* Assignment *
According to the worship service text, where should people place their written prayers?

* Text shown *
== Segment start ==

Let us open our hearts, and begin our worship with confession:
Pause
O Great Spirit, God of every people and every tribe, we come to you as your
many children, to ask for your forgiveness and guidance. Forgive us for the
colonialism that stains our past, the ignorance that allowed us to think that
we could claim another’s home for our own.
Heal us of this history. Remind us that none of us were discovered since
none of us were lost, but that we are all gathered within the sacred circle of
your community. Guide us through your wisdom to restore the truth of our
heritage.
Help us to confront the racism that divides us as we confess the pain it has
caused to the human family. Call us to kinship. Mend the hoop of our hearts
and let us live in justice and peace, through Jesus Christ, the One who came
that all people might live in dignity. Amen.
FIRST SCRIPTURE READING
SONG
A. You are invited to write down prayers of lament for the brokenness of the
past. These may be specific toward the injustice inflicted upon the
Indigenous Peoples of North America, or any other area of pain and
brokenness that is on your heart today. Place your written prayer in the bowl
below.
B. You are invited to write down prayers for healing and restoration. These
may be specific toward the injustice inflicted upon the Indigenous Peoples of
North America, or any other area in need of God’s healing and hope. Place
your written prayer in the bowl below.
SECOND SCRIPTURE
SONG
PRAYERS FOR HEALING & HOPE
Let us come together now in prayer, recognizing brokenness suffered,
wounds not yet healed, and our hope for peace and restoration.
<Pause>
O Great Spirit, God of all people and every tribe, through whom all people
are related, call us to the kinship of all your people. Grant us vision to see
through the lens of justice, the brokenness of the past.
<Open Space prayers of lament for the brokenness of the past.>
In your great love, O God,
Hear our prayers.
Help us to listen to you and to one-another, in order to heal the wounds of
the present. And give us courage, patience, and wisdom to work together for
healing and hope with all of your people, now and in the future.
<Open Space prayers for healing and restoration>
In your great love, O God,
Hear our prayers.
Mend the hoop of our hearts and let us live in justice and peace through
Jesus Christ, the One who comes to all people that we might live in dignity.
Amen.
PASSING THE PEACE
The peace of Christ be with you always.
And also with you.
Share with one another a sign of peace.
OFFERTORY PRAYER A Native American Prayer of Thankfulness.
Let us now move into a time of offering.
Let us pray.
We thank you, Great Spirit, for the resources that made this food
possible. We thank the Earth for producing it, and we thank all
those who labored to bring it to us. May the Wholesomeness of the
food before us, bring out the Wholeness of the Spirit within us.
Amen.

== Segment end ==

* Information given *
== Segment start ==

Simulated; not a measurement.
{"material": "amorphous Ti₁O₁.₄₅N₀.₃₆ on GaAs", "family": "amorphous insulators on silicon, germanium and other cubic channels", "design": {"channel": "GaAs", "host": "Ti", "guest": null, "share": 0.3, "nitrogen": 0.2}, "what": "band alignment of amorphous Ti₁O₁.₄₅N₀.₃₆ and GaAs(001), as the mean of 10 stacks", "method": "A stack is periodic, with two abrupt interfaces on GaAs(001), and has no native oxide, interlayer, hydrogen or fixed charge. Both of the channel's faces end in Ga. The insulator has just enough extra anions to take the electrons of the faces' cut bonds. The insulator was melted and quenched between the faces by the learned potential PET-MAD, with every mass set to 25 u, under restraints that keep the channel whole, its back bonds free of anions, the anions apart and the film unpolarised. Then r²SCAN relaxed it for up to about eight steps at one k-point, with the channel's inner planes held, and lined up the two sides by the potentials at their atoms. The insulator's edges are medians over 6 cells of the glass alone, which PET-MAD quenched and r²SCAN relaxed. They are from PBE0 with 1/ε∞ of exact exchange, in one snapshot of PET-MAD's zero-point and 300 K vibrations. The channel's edges are HSE06's at r²SCAN's lattice, with the valence edge raised as spin–orbit coupling raises r²SCAN's. The code is our DFT code, but for the channel's lattice and spin–orbit shift and the glass's ε∞, which are VASP's. The optical permittivity is from r²SCAN in VASP.", "check_against_measurements": {"summary": "This method failed its check, against internal photoemission from one group on 12 channels and photoemission from seven groups on silicon. Between channels, a change in the insulator's conduction edge over the channel's valence edge was 0.68 eV off (root mean square), where 0.5 was allowed and predicting no change gives 0.70. A change of insulator was 0.69 eV off for electrons, against 0.64, and 0.87 for holes, against 0.92. Without silica, both were about twice as far off as predicting no change. Against internal photoemission, the conduction edges of insulators other than silica lay 0.5 eV too low on silicon, on average, and 0.5 eV too high on germanium. Barriers for holes were 0.7 eV too high on average, and Al₂O₃'s and HfO₂'s on silicon 0.9 to 2.3 eV too high. Nine of the alloy channels weren't compared, SiGe among them. The channel's gap, which the barrier for electrons subtracts, is unchecked, as are the density, the permittivity and the bonds.", "properties": {}}, "caveats": ["The potential feels no long-range field, and it sets where the ions near the interface end up, and so the interface's dipole. Melting eight pairs again in r²SCAN moved their mean barriers by up to 0.7 eV, and the standard errors leave that out.", "A stack has a gap if r²SCAN gives it over 0.3 eV at its one k-point. The others are averaged in, and the mean is unsound if they are the majority.", "By our own rule, a cell is partly crystallised if its cations' strongest Bragg peak is over half a perfect crystal's. Glassy ones have 0.15 to 0.4 of it, and some lie between.", "The hybrid's gaps of these glasses can miss those of real films by about 2 eV either way. Silica's is 9.9 eV against a measured 8.9 (Afanas'ev and Stesmans, 2000)."], "percent_of_stacks_with_a_gap": 100.0, "channel_gap_ev": 1.231, "values": {"electron_barrier_ev": 0.37, "hole_barrier_ev": 1.835, "insulator_gap_ev": 3.437}, "standard_errors_of_sampling": {"electron_barrier_ev": 0.085, "hole_barrier_ev": 0.085, "insulator_gap_ev": 0.106}, "standard_deviation_between_stacks_ev": 0.196, "with_the_glass_edges_from": {"r2scan": {"electron_barrier_ev": -0.06, "hole_barrier_ev": 1.466}, "hse06": {"electron_barrier_ev": 0.444, "hole_barrier_ev": 1.933}, "dielectric_dependent_pbe0_at_rest": {"electron_barrier_ev": 0.494, "hole_barrier_ev": 1.931}}, "partly_crystallised_but_counted_with_the_rest": {"stacks": "0 of 10", "cells_of_the_glass": "0 of 6"}, "definitions": "The barrier for holes is the channel's valence edge less the insulator's, and that for electrons is the insulator's conduction edge less the channel's. By our own rule, the glass's valence edge passes over one filled level for every 20 anions, which in oxides usually puts it 0.2 to 0.7 eV under the highest, and with nitrogen can put it further. Its conduction edge passes over up to as many empty levels that are spread over fewer than ten atoms.", "run_times": ["r²SCAN and HSE06 on the channel's crystal in our DFT code (8 atoms): 46 s on 16 vCPUs (Intel Xeon).", "melt, quench and vibrations of the glass with PET-MAD, 6 runs (107 atoms): 2,569 to 3,257 s each on 4 vCPUs (AMD EPYC).", "r²SCAN relaxation of the glass in our DFT code, 6 runs (107 atoms): 249 to 757 s each on 16 vCPUs (AMD EPYC).", "levels of the glass in our DFT code, once with HSE06 and twice with dielectric-dependent PBE0, 6 runs (107 atoms): 299 to 1,063 s each on 16 vCPUs (AMD EPYC, Intel Xeon).", "melt and quench of the insulator on the channel with PET-MAD, 10 runs (234 atoms): 559 to 3,916 s each on 16 vCPUs (AMD EPYC, Intel Xeon).", "r²SCAN relaxation of the stack in our DFT code, 10 runs (234 atoms): 244 to 543 s each on 16 vCPUs (AMD EPYC)."]}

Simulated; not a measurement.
{"formula": "YAg(SeO4)2", "space_group": "R-3", "property": "large polarons", "method": {"name": "r²SCAN, by Fröhlich's model and Feynman's solution of it, from the band masses, the Born charges and the vibrations at Γ", "program": "dft", "known_error": "In our tests on six simple semiconductors and halides, the electrons' coupling lay within 20% of the value that follows from measurements in five (listed by Devreese, arXiv:cond-mat/0004497) and was half of it in CuCl (whose measured phonon we took from memory), and holes, edges of d or f bands and compounds of Pb, Bi or Po weren't tested."}, "notes": ["Spin–orbit coupling is left out. Where an edge is made of the levels of Se, other than s levels, it can change that carrier's mass severalfold, and the other values change with the mass.", "Masses are in electron masses, at the polar phonons' energy from each band edge, and α is the Fröhlich coupling. The model leaves out short-range forces, which can trap a carrier whatever its α.", "Here k is in the reciprocal vectors of the cell that is given.", "The remaining notes are on the crystal's structure and ground state.", "r²SCAN puts Cu's and Ag's filled d levels too high, so such a compound's gap is typically 0.8 to 1.5 eV too narrow, and can close."], "caution": "Some of these results are doubtful; see the notes after them.", "structure": {"cell": {"a": 5.141, "c": 21.967}, "sites": [["Ag", "3a", 0, 0, 0], ["Y", "3b", 0, 0, 0.5], ["Se", "6c", 0, 0, 0.2552], ["O", "6c", 0, 0, 0.3287], ["O", "18f", -0.0066, 0.2972, 0.228]], "relaxed_in": "r²SCAN", "starting_structure": "a calculated one from the Alexandria database"}, "values": {"electron_frohlich_coupling": null, "electron_polaron_binding_meV": null, "electron_polaron_mass_m_e": null, "hole_frohlich_coupling": null, "hole_polaron_binding_meV": null, "hole_polaron_mass_m_e": null, "mean_longitudinal_polar_phonon_meV": null}, "ground_state": {"method": "r²SCAN", "program": "dft", "energy_above_hull_meV_per_atom": 50, "magnetic_order": "none"}, "notes_on_the_results": {"notes": ["A vibration at Γ is imaginary, at 42i cm⁻¹, so the crystal would distort. That vibration's kinetic energy is 49% Ag and 39% O.", "ε∞ is 3.22. What follows is for the undistorted crystal, and leaves out any vibration that stays imaginary with the long wave's own field. By the others, 1/ε∞ − 1/ε₀, as a mean over directions, is 0.253. The longitudinal polar modes that screen most lie between 5 and 111 meV. One mean stands for them only roughly. Of all this, only ε∞ counts as a value.", "Electrons, at Γ: the conductivity mass is 0.49, and α uses ⟨√m⟩² = 0.49. Summed over the polar modes, α is 4.51, and with a mean phonon of 28 meV the length √(ħ/2mω) is 16.7 Å. The polaron is bound by 135 meV, and its mass is 1.5. None of these numbers for the electrons counts as a value, since the crystal would distort.", "Holes, at the zone-boundary point k = (0.5, 0, 0.5): the conductivity mass is 2.7, and α uses ⟨√m⟩² = 3.6. Summed over the polar modes, α is 12.50, and with a mean phonon of 28 meV the length √(ħ/2mω) is 6.2 Å. The polaron is bound by 538 meV, and its mass is 3200. With the band's anisotropy, the coupling is taken to add to the polaron's mass as α = 16.41 would in a round band. By direction and band, the masses run from about 1.1 to 11 or more, so one mass stands for them only roughly. The polaron's binding and mass are unsure, since so strongly coupled a carrier may well trap itself and hop, which a large polaron's model doesn't describe. None of these numbers for the holes counts as a value, since the crystal would distort."]}, "run_times": {"this_property": ["r²SCAN DFPT Γ-point phonons, permittivity and Born charges with their ground state (12 atoms, 81 k-points, further k-points of its own for the field's response): 20 s on 16 vCPUs (Intel Xeon).", "r²SCAN single point with band energies (12 atoms, 81 k-points, bands at 77 k-points): 14 s on 4 vCPUs (Intel Xeon).", "r²SCAN single point with band energies (12 atoms, 81 k-points, bands at 189 k-points): 15 s on 16 vCPUs (Intel Xeon).", "Together these used 10 vCPU-minutes."]}}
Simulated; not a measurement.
{"fragment": "SiClCH3", "formula": "SiCH3Cl", "face": "tetragonal MoSi₂(112)", "about": "Part of a network of reactions for the thermal atomic layer deposition of MoSi2 on itself. The slab was cut from the crystal at rev-vdW-DF2's lattice (a = 3.215, c = 7.867 Å), and is 8.3 Å thick, with its lowest 57% of atoms held and Si outermost. In rev-vdW-DF2 it had the lowest surface energy of 19 endings of 9 low-index faces that aren't polar, each in its smallest cell, at chemical potentials midway between those of the film's equilibria with its two neighbouring solids. In rev-vdW-DF2's tests of this slab with Cl, CO and an adatom, a finer k-mesh than the energies' moved an energy of adsorption by up to 0.02 eV (1.8%), a wider cell (where the site was the same) by 0.03 eV (2.3%), and more held layers by 0.09 eV (7.4%), where the percentages are of those energies' mean size. Its outer atoms shift off their symmetric places, in patterns that lie within 0.02 eV a cell of one another. The film is taken to be this form of the crystal, though it may grow in another, or be amorphous.", "method": "Plane-wave PAW DFT. rev-vdW-DF2 made the structures and vibrations, from starts that learned potentials proposed, and r²SCAN+rVV10, optB88-vdW and RPBE are single points on those structures. optB88-vdW is close kin to rev-vdW-DF2, so their agreement shows little, and RPBE has no dispersion, so it binds large fragments too weakly. A star marks what is adsorbed. Each fragment is alone in its cell on a clean face, where a film that grows is crowded and rough. Energies are electronic, with no zero-point energy unless they say so. The slab is Mo24Si60, with its lowest 48 atoms held, in a cell of 1.24 nm² by 25 Å, with a dipole correction. Its k-mesh is 2×2 shifted for structures and 3×3 for energies, which are extrapolated from a Gaussian smearing of 0.2 eV. Each energy had a search for lower electronic states. rev-vdW-DF2's also tested for a magnet, and the other methods have spin only where it found one. Free molecules and solids were relaxed in rev-vdW-DF2 too, in cells and meshes of their own, and each method has one cutoff for them and the slab. Atoms count as bonded within 1.22 times the sum of their covalent radii plus 0.1 Å, and hollows of different stacking aren't told apart.", "search": "The learned potential PET-MAD relaxed 112 starts, which were made by docking it at random sites. It then tried 64 changes to the lowest. Another learned potential relaxed 144 more starts. DFT relaxed 5 of the proposed structures.", "known_errors": ["Against 9 binding energies of H, O and small molecules on Ru, Rh and Ir, derived from measurements, the mean absolute error was 0.33 eV (29% of the mean size) in rev-vdW-DF2, 0.49 (43%) in r²SCAN+rVV10, 0.33 (29%) in optB88-vdW and 0.29 (25%) in RPBE. In rev-vdW-DF2, all of them were too strong. RPBE's error is mostly that of NH₃ and two alkanes, which it binds too weakly or not at all. In rev-vdW-DF2, 7 differences between them of over 0.2 eV (0.61 on average) were 25% off, and 100% had the right sign. So rev-vdW-DF2 missed our pass mark (0.2 eV and 25%, with differences under 50% off and 85% right in sign). Trends between faces are barely tested. No measured case had a halogen, a precursor or a large ligand, or was on Mo or a compound.", "A random 75 early fragments were searched again, about three times as hard and from another seed. In rev-vdW-DF2 that found a state over 0.1 eV lower (3% of a mean formation energy) in 6 of them, by at most 0.8 eV. The larger ones among them had had about 50 to 65 starts on PET-MAD, where later ones have 112."], "first_starts_that_became_something_else_on_PET-MAD": {"SiCH3* + Cl*": 13}, "formation_energy_eV": {"reaction": "CH4(g) + SiH4(g) + HCl(g) → SiClCH3* + 3 H2(g)", "rev-vdW-DF2": -1.37, "r²SCAN+rVV10": -1.42, "optB88-vdW": -1.36, "RPBE": -0.52, "range": "0.90 eV, 77% of their mean size (0.06 eV without RPBE)", "signs": "agree"}, "in_rev-vdW-DF2": {"bonded": "Si to 1 Mo and 1 Si", "bonds_to_the_slab_Å": {"Si5–Si(s)": [2.28], "Si5–Mo(s)": [2.58]}, "own_bonds_Å": {"C1–H2": 1.1, "C1–H3": 1.1, "C1–H4": 1.1, "C1–Si5": 1.88, "Si5–Cl6": 2.12}, "bader_charge_e": 0.06, "bader_charges_e": {"C1": -0.72, "H2": 0.02, "H3": 0.03, "H4": 0.02, "Si5": 1.46, "Cl6": -0.76}, "work_function_eV": {"clean": 4.58, "with_it": 4.63}, "d_band_centre_of_the_bonded_atoms_when_clean_eV": -0.28, "largest_move_of_a_slab_atom_Å": 0.25, "wavenumbers_cm-1": "44 73 116 125 173 195 231 292 465 689 755 779 1225 1389 1398 2930 3004 3023", "poses_and_their_eV_above_it_on_the_structures_mesh": [["Si to 1 Mo and 1 Si", 0.0], ["Si to 1 Mo and 1 Si", 0.03], ["Si to 2 Si", 0.07], ["Si to 2 Si", 0.16]], "structure_Å": "C1 0.00 0.00 2.58; H2 -0.90 0.39 2.07; H3 -0.30 -0.56 3.47; H4 0.62 0.85 2.89; Si5 0.98 -1.10 1.41; Cl6 2.51 -1.94 2.61; Mo(s) 1.41 -0.75 -1.11; Si(s) -0.12 -2.66 0.15"}, "run_times": ["a search for a fragment's poses with the learned potential PET-MAD (90 atoms): 559 s on 16 vCPUs (AMD EPYC).", "relaxations with a learned potential, and not DFT (90 atoms): 9 s on one shared H100.", "rev-vdW-DF2 relaxation of a slab, 6 runs (84 to 90 atoms): 23 to 182 s each on 16 vCPUs (AMD EPYC).", "rev-vdW-DF2 single point on a slab, with a search for lower electronic states, 3 runs (84 to 90 atoms): 16 to 236 s each on 16 vCPUs (AMD EPYC).", "r²SCAN+rVV10 single point on a slab, with a search for lower electronic states, 2 runs (84 to 90 atoms): 92 to 123 s each on 16 vCPUs (AMD EPYC).", "optB88-vdW single point on a slab, with a search for lower electronic states, 2 runs (84 to 90 atoms): 29 to 60 s each on 16 vCPUs (AMD EPYC).", "RPBE single point on a slab, with a search for lower electronic states, 2 runs (84 to 90 atoms): 38 to 41 s each on 16 vCPUs (AMD EPYC).", "rev-vdW-DF2 force constants of an adsorbate by finite differences in the DFT code (90 atoms): 563 s on 16 vCPUs (AMD EPYC)."]}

== Segment end ==

* Solution for this exercise *
In the bowl below.